The sacraments are special encounters with Christ. Jesus unites Himself with the sacramental sign as He offers His grace to the recipient. In this sense, Christ and His sacraments become one; the sacrament and its minister are merely instruments that Christ employs to give Himself anew. The primary sacramental encounter is between Jesus and the recipient.
Christ offers Himself through the Church and her sacraments so that we might become ever more united to Him. This incorporation into Christ begins at baptism, through which the Christian becomes a member of both Christ and the Church. What is more, this incorporation into the life of Christ means being incorporated into his paschal mystery. Death-resurrection was the summary mystery of Christ’s redemptive existence. Death-resurrection was the central mystery whereby Christ gave us life, and it is the central mystery that the Christian must relive in Christ.
Each one of the sacraments deepens our incorporation into Jesus’ death-resurrection; each one achieves this in a somewhat different manner according to its primary purpose; finally, and very importantly, each of the sacraments deepens this incorporation within an ecclesial framework. The sacraments, because they are realities of both Christ and his Church, intensify the Christian’s relationship not only with Jesus, but also with the members of the Church and, ultimately, with all others.
The Eucharist
The death-resurrection of Jesus, which is encountered in a special way through the sacraments, is most especially renewed in the Eucharistic Sacrifice. Consequently, we can see the logical connection between the sacraments and the Mass. Indeed, all of the sacraments point to the Eucharistic Sacrifice.
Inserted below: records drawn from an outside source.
Relaxed point defects in KSbCuAgS4 (I-4)

Each is one defect in a periodic cell, named by the atoms that it adds and removes. Nearby atoms may have rearranged, and its site needn't be the most stable one. Unless it was free, the lattice is the bulk crystal's, which may come from another functional.

One S vacancy (Ag6Cu6K6S23Sb6, charge -2), loosely relaxed in r2SCAN:
47
Lattice="-6.5724 0 8.8742 -6.5724 0 -8.8742 -3.2862 -9.8587 -4.4371" pbc="T T T"
K -9.702 -9.712 -13.072
S -8.628 -8.389 -10.287
S -8.606 -4.479 -7.589
S -11.138 -8.645 -7.523
Ag -10.175 -6.374 -7.326
Cu -13.043 -9.77 -6.823
Cu -6.779 -3.374 -6.657
S -5.504 -5.267 -5.902
S -7.753 -1.398 -5.905
S -12.003 -4.997 -5.836
Sb -6.833 -6.867 -4.64
Sb -13.2 -6.518 -4.499
K -9.81 -3.235 -4.521
K -9.767 -9.689 -4.434
Sb -6.273 -0.23 -4.367
K -3.646 -3.285 -4.341
S -7.99 -5.336 -3.165
S -5.208 -7.759 -3.069
S -11.738 -7.694 -3.039
Cu -9.788 -6.544 -2.386
Ag -6.511 -9.837 -2.334
Cu -2.688 -0.447 -2.279
Cu -3.34 -6.607 -2.185
Ag -13.022 -3.547 -2.168
Ag -6.609 -3.36 -2.079
S -4.627 -1.462 -1.892
S -8.769 -8.403 -1.498
S -10.969 -4.74 -1.471
S -8.622 -1.711 -1.409
S -4.531 -4.867 -1.302
S -1.467 -1.982 -1.137
Sb -3.453 -3.018 -0.182
K -6.654 -6.701 -0.115
K -13.217 -6.412 -0.115
Sb -9.919 -9.844 0.006
Sb -9.857 -3.218 -0.015
S -11.464 -8.587 1.315
S -8.343 -4.481 1.295
S -11.394 -2.21 1.484
S -4.752 -2.037 1.64
Cu -6.678 -3.175 2.22
Ag -9.907 -6.47 2.412
Ag -9.957 -0.033 2.414
S -7.818 -7.961 2.902
S -7.959 -1.486 3.147
S -8.172 -5.343 5.727
S -5.075 -1.12 5.831

One K vacancy (Ag6Cu6K5S24Sb6, charge -1), relaxed in r2SCAN:
47
Lattice="-6.5724 0 8.8742 -6.5724 0 -8.8742 -3.2862 -9.8587 -4.4371" pbc="T T T"
S -8.632 -8.356 -10.172
Sb -9.858 -9.857 -8.82
S -11.359 -8.633 -7.424
S -8.406 -4.492 -7.416
Ag -9.834 -6.594 -6.699
Cu -6.512 -3.27 -6.674
Cu -13.216 -9.829 -6.612
S -7.734 -8.028 -5.862
S -12.002 -5.171 -5.905
S -5.312 -5.1 -5.873
S -7.773 -1.513 -5.734
K -9.882 -3.378 -4.462
K -9.845 -9.833 -4.446
Sb -13.209 -6.617 -4.437
Sb -6.486 -6.602 -4.44
S -4.946 -7.885 -3.186
S -11.703 -7.797 -3.028
S -7.969 -5.392 -3.015
S -5.098 -1.209 -2.955
Cu -9.85 -6.6 -2.212
Cu -3.289 -6.601 -2.227
Ag -6.605 -3.276 -2.229
Ag -13.173 -3.201 -2.201
Cu -3.218 -0.048 -2.173
S -8.594 -8.412 -1.456
S -11.05 -4.739 -1.481
S -4.449 -4.701 -1.442
S -8.655 -1.801 -1.402
S -1.92 -1.688 -1.206
K -13.126 -6.502 -0.013
K -6.569 -6.531 -0.018
Sb -9.917 -3.253 -0.012
Sb -3.237 -3.237 0.004
S -11.482 -1.954 1.196
S -11.361 -8.647 1.292
S -8.472 -4.491 1.423
S -4.752 -2.069 1.417
Ag -10.001 -0.009 2.104
Ag -3.141 -0.01 2.132
Cu -6.592 -3.291 2.208
Ag -9.857 -6.705 2.282
S -7.812 -1.44 2.942
S -7.935 -8.167 3.227
K -9.847 -3.249 4.433
Sb -6.576 -0.008 4.377
S -5.087 -1.229 5.735
S -8.03 -5.331 5.865

One Ag vacancy (Ag5Cu6K6S24Sb6, charge -1), loosely relaxed in r2SCAN:
47
Lattice="-6.5724 0 8.8742 -6.5724 0 -8.8742 -3.2862 -9.8587 -4.4371" pbc="T T T"
S -8.668 -8.385 -10.207
Sb -9.906 -9.853 -8.799
K -6.627 -6.571 -8.79
S -11.414 -8.702 -7.411
S -8.331 -4.44 -7.421
Cu -6.501 -3.249 -6.733
S -7.703 -8.095 -5.876
S -12.017 -5.01 -5.875
S -5.324 -5.1 -5.832
S -7.753 -1.468 -5.829
K -9.886 -9.79 -4.529
Sb -6.557 -6.608 -4.467
Sb -13.159 -6.53 -4.498
K -9.836 -3.353 -4.528
K -3.293 -9.855 -4.425
S -11.692 -7.745 -3.067
S -11.712 -1.293 -3.073
S -5.098 -7.79 -3.006
S -8.014 -5.369 -3.047
S -5.119 -1.217 -2.982
Cu -9.903 -0.115 -2.329
Ag -13.195 -9.745 -2.224
Cu -9.837 -6.587 -2.225
Cu -3.304 -6.581 -2.205
Ag -13.165 -3.382 -2.241
Ag -6.563 -3.309 -2.226
Cu -3.23 -0.045 -2.129
S -8.579 -8.367 -1.417
S -11.097 -4.787 -1.408
S -4.471 -4.721 -1.383
S -8.642 -1.881 -1.418
S -2.024 -1.849 -1.42
Sb -9.831 -9.841 -0.043
Sb -9.876 -3.32 -0.002
K -6.502 -6.541 0.061
Sb -3.249 -3.28 0.052
S -11.295 -8.645 1.384
S -8.42 -4.516 1.419
S -11.282 -2.024 1.413
S -4.776 -2.029 1.382
Ag -9.86 -6.596 2.228
Ag -3.246 -0.042 2.186
Cu -6.66 -3.217 2.301
S -7.786 -8.062 3.009
S -7.828 -1.366 2.954
K -9.841 -3.237 4.429
S -8.095 -5.386 5.82

One Cu vacancy (Ag6Cu5K6S24Sb6, charge -1), relaxed in r2SCAN:
47
Lattice="-6.5724 0 8.8742 -6.5724 0 -8.8742 -3.2862 -9.8587 -4.4371" pbc="T T T"
K -9.806 -9.794 -13.23
S -8.526 -8.538 -10.351
S -11.292 -8.632 -7.591
S -8.453 -4.514 -7.511
Cu -13.074 -9.773 -6.682
Ag -9.878 -6.6 -6.715
Cu -6.585 -3.394 -6.678
Cu -6.632 -9.858 -6.613
S -7.832 -7.999 -5.886
S -11.857 -5.118 -5.861
S -7.747 -1.524 -5.89
S -5.359 -5.168 -5.82
K -9.857 -9.837 -4.457
Sb -6.519 -0.044 -4.522
Sb -6.607 -6.615 -4.404
Sb -13.099 -6.515 -4.4
K -9.856 -3.233 -4.434
K -3.328 -3.352 -4.344
S -8.075 -5.348 -3.054
S -5.265 -7.884 -2.982
S -11.661 -7.787 -3.036
S -5.133 -1.213 -3.014
S -11.668 -1.14 -2.984
Ag -13.068 -3.197 -2.453
Cu -9.858 -6.574 -2.216
Ag -6.639 -3.253 -2.023
S -8.689 -8.372 -1.373
S -11.03 -4.754 -1.414
S -4.569 -4.612 -1.449
S -8.658 -1.793 -1.398
S -2.063 -1.738 -1.346
K -6.544 -6.551 -0.076
K -13.187 -6.548 -0.077
Sb -9.893 -9.814 0.046
Sb -9.849 -3.302 0.012
Sb -3.319 -3.252 -0.04
S -11.381 -8.617 1.441
S -8.375 -4.508 1.432
S -11.361 -2.158 1.405
S -4.765 -2.051 1.423
Ag -3.366 -0.038 1.958
Ag -9.862 -6.592 2.227
Cu -6.556 -3.329 2.24
Ag -9.833 -0.168 2.537
S -7.749 -7.971 3.038
S -7.772 -1.512 3.109
S -7.867 -5.229 5.886

One interstitial S atom (Ag6Cu6K6S25Sb6, charge -2), loosely relaxed in r2SCAN:
49
Lattice="-6.5724 0 8.8742 -6.5724 0 -8.8742 -3.2862 -9.8587 -4.4371" pbc="T T T"
S -8.609 -8.309 -10.025
K -6.546 -6.44 -8.678
S -11.435 -9.01 -7.837
Ag -9.954 -7.246 -7.315
S -8.866 -5.165 -7.119
Cu -6.084 -2.97 -6.598
S -8.188 -2.324 -6.614
S -5.266 -4.892 -5.941
S -7.561 -8.106 -5.687
S -12.119 -4.847 -5.745
Sb -6.465 -0.425 -4.681
K -9.914 -9.803 -4.649
Sb -6.47 -6.38 -4.477
Sb -13.141 -6.467 -4.425
K -9.853 -3.375 -4.293
K -3.261 -3.214 -4.142
S -4.639 -7.414 -3.453
S -11.494 -7.623 -3.164
S -7.834 -5.24 -2.859
S -14.518 -5.355 -2.85
S -5.029 -1.043 -2.741
Ag -7.376 -9.822 -2.299
Cu -9.793 -6.298 -2.279
Cu -9.865 -0.124 -2.277
Ag -13.106 -3.247 -2.185
Ag -6.285 -3.16 -2.102
Ag -13.114 -9.389 -2.038
Cu -3.223 -6.399 -2.03
Cu -3.115 -0.13 -1.918
S -8.602 -1.896 -1.477
S -11.119 -4.657 -1.349
S -2.006 -2.058 -1.305
S -8.742 -8.091 -1.242
S -4.448 -4.715 -1.141
Sb -9.908 -9.75 0.012
Sb -9.847 -3.209 0.034
K -6.498 -6.511 0.184
Sb -3.161 -3.357 0.42
S -11.114 -1.681 1.334
S -5.034 -2.136 1.357
S -11.359 -8.648 1.512
S -8.539 -4.518 1.488
S -1.696 -0.277 2
Cu -6.906 -3.19 2.338
Ag -9.886 -6.664 2.46
S -7.639 -7.987 2.955
S -7.92 -1.268 3.008
K -9.764 -9.852 4.062
S -5.136 -1.206 5.778

One interstitial S atom (Ag6Cu6K6S25Sb6, charge -1, atomic moments summing to 0.8 μB), loosely relaxed in r2SCAN:
49
Lattice="-6.5724 0 8.8742 -6.5724 0 -8.8742 -3.2862 -9.8587 -4.4371" pbc="T T T"
S -8.612 -8.333 -10.067
K -6.539 -6.471 -8.727
S -11.442 -8.972 -7.791
Ag -9.987 -7.168 -7.315
S -8.833 -5.139 -7.231
S -8.236 -0.33 -6.743
Cu -6.054 -3.041 -6.646
S -8.154 -2.392 -6.612
S -5.256 -4.952 -5.956
S -7.643 -8.089 -5.72
S -12.084 -4.852 -5.737
K -9.96 -9.799 -4.646
Sb -6.501 -0.359 -4.647
Sb -6.481 -6.417 -4.48
Sb -13.117 -6.468 -4.415
K -9.856 -3.332 -4.288
K -3.251 -3.249 -4.172
S -4.713 -7.467 -3.394
S -11.513 -7.646 -3.126
S -14.517 -5.363 -2.856
S -7.886 -5.276 -2.912
S -5.012 -1.077 -2.764
Ag -7.355 -9.818 -2.293
Cu -9.828 -6.32 -2.234
Ag -13.13 -3.246 -2.215
Cu -9.88 -0.101 -2.246
Ag -13.106 -9.43 -2.068
Ag -6.339 -3.188 -2.087
Cu -3.207 -6.457 -2.042
Cu -3.136 -0.095 -1.965
S -8.612 -1.894 -1.487
S -11.127 -4.649 -1.341
S -2.008 -1.97 -1.303
S -8.742 -8.112 -1.208
S -4.438 -4.703 -1.242
Sb -9.829 -3.22 0.034
Sb -9.904 -9.751 0.062
K -6.49 -6.479 0.148
Sb -3.2 -3.359 0.344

At the Last Supper, on the night He was betrayed, our Saviour instituted the Eucharistic Sacrifice of His Body and Blood. He did this in order to perpetuate the sacrifice of the Cross throughout the centuries until He should come again, and so to entrust to His beloved spouse, the Church, a memorial of His death and resurrection: a sacrament of love, a sign of unity, a bond of charity, a paschal banquet in which Christ is consumed, the mind is filled with grace, and a pledge of future glory is given to us (Vatican II, Constitution on the Sacred Liturgy, No. 17)26
The Church, therefore, earnestly desires that Christ's faithful, when present at this mystery of faith, should not be there as strangers or silent spectators. On the contrary, through a proper appreciation of the rites and prayers they should participate knowingly, devoutly, and actively. They should be instructed by God’s word and be refreshed at the table of the Lord’s body; they should give thanks to God; by offering the Immaculate Victim, not only through the hands of the priest, but also with him, they should learn to offer themselves too. Through Christ the Mediator, they should be drawn day by day into ever closer union with God and with each other, so that finally God may be all in all. (Constitution on the Sacred Liturgy, No. 48)27
Through the Eucharistic Sacrifice Christ the Lord desired to set before us in a very special way this remarkable union whereby we are united one with another and with our divine Head, a union that no word of praise can ever sufficiently express. For in this sacrifice the sacred ministers act not only as the representative of our Saviour, but as the representative of the whole Mystical Body and of each one of the faithful. Again, in this act of sacrifice, the faithful of Christ, united by the common bond of devotion and prayer, offer to the eternal Father through the hands of the priest, whose prayer alone has made it present on the altar, the Immaculate Lamb, the most acceptable victim of praise and propitiation for the Church’s universal need. Moreover, just as the divine Redeemer, while dying on the Cross, offered Himself to the eternal Father as Head of the whole human race, so now, ‘in this clean oblation’ He not only offers Himself as Head of the Church to His heavenly Father but in Himself His mystical members as well. He embraces them all, yes, even the weaker and more ailing members, with the deepest love of His Heart. (Pope Pius XII, Mystici Corporis AAS, XXXV, 232-233)28
Pope John Paul II states: "This worship, given therefore to the Trinity of the Father and of the Son and of the Holy Spirit, above all accompanies and permeates the celebration of the Eucharistic Liturgy. But it must fill our churches also outside the timetable of Masses. Indeed, since the Eucharistic Mystery was instituted out of love, and makes Christ sacramentally present, it is worthy of thanksgiving and worship. And this worship must be prominent in all our encounters with the Blessed Sacrament, both when we visit our churches and when the sacred species are taken to the sick and administered to them.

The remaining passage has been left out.